Operator’s Perspective
Operators
typically desire franchise language which will allow them to provide any
possible services over their cable systems.
These services may include data or other electronic intelligence
transmissions such as online services, facsimile reproductions, burglar alarms,
and telephone services. Interestingly,
operators are often reluctant to agree to any franchise fees on the revenues
derived from the provision of these ancillary services arguing that they cannot
compete with other service providers if such fees are assessed.
Relevant Law
Section
541(a)(2) of the Cable Act provides that a franchise shall be construed to
authorize the construction of a cable
system. Section 522(7) defines cable system as “a facility consisting
of a set of closed transmission paths and associated signal generation,
reception and control equipment that is designed to provide cable service which includes video
programming and which is provided to multiple subscribers within a community .
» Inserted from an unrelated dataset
Calculated properties

With PBE+D3(BJ), we obtain for a neutral As monovacancy (VAs) (6-fold site) in Sb4As3Br3 (space group P-1, #2) (40-site supercell, all Δμ = 0 relative to the elemental phases) an energy of formation of 0.2 eV.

. . “ Section 522(6) defines cable service, in part, as “the one way
transmission to subscribers of video programming, or other programming service
. . .” Finally, Section 522(13) defines other programming service as
“information that a operator makes available to all subscribers generally.”
While
an initial review of these definitions appears to support the operator’s
position that it can provide whatever services it desires over the cable
system, the legislative history of the Cable Act supports a more narrow
interpretation of the definition of “cable service”:
Grant of
Authority (continued)
Making available a cable system for
voice communication between cable subscribers would not be a cable service
because the information transmitted between the parties would not be generally
available to all. Similarly, offering
cable system capacity for the transmission of private data such as bank records
or payrolls (for instance to and from data processing centers or between the
separate locations of a single business in a local area) would not be a cable
service because only specific subscribers would have access to this
information. . . All services offered by
a cable system that go beyond providing generally-available video programming
or other programming are not cable services.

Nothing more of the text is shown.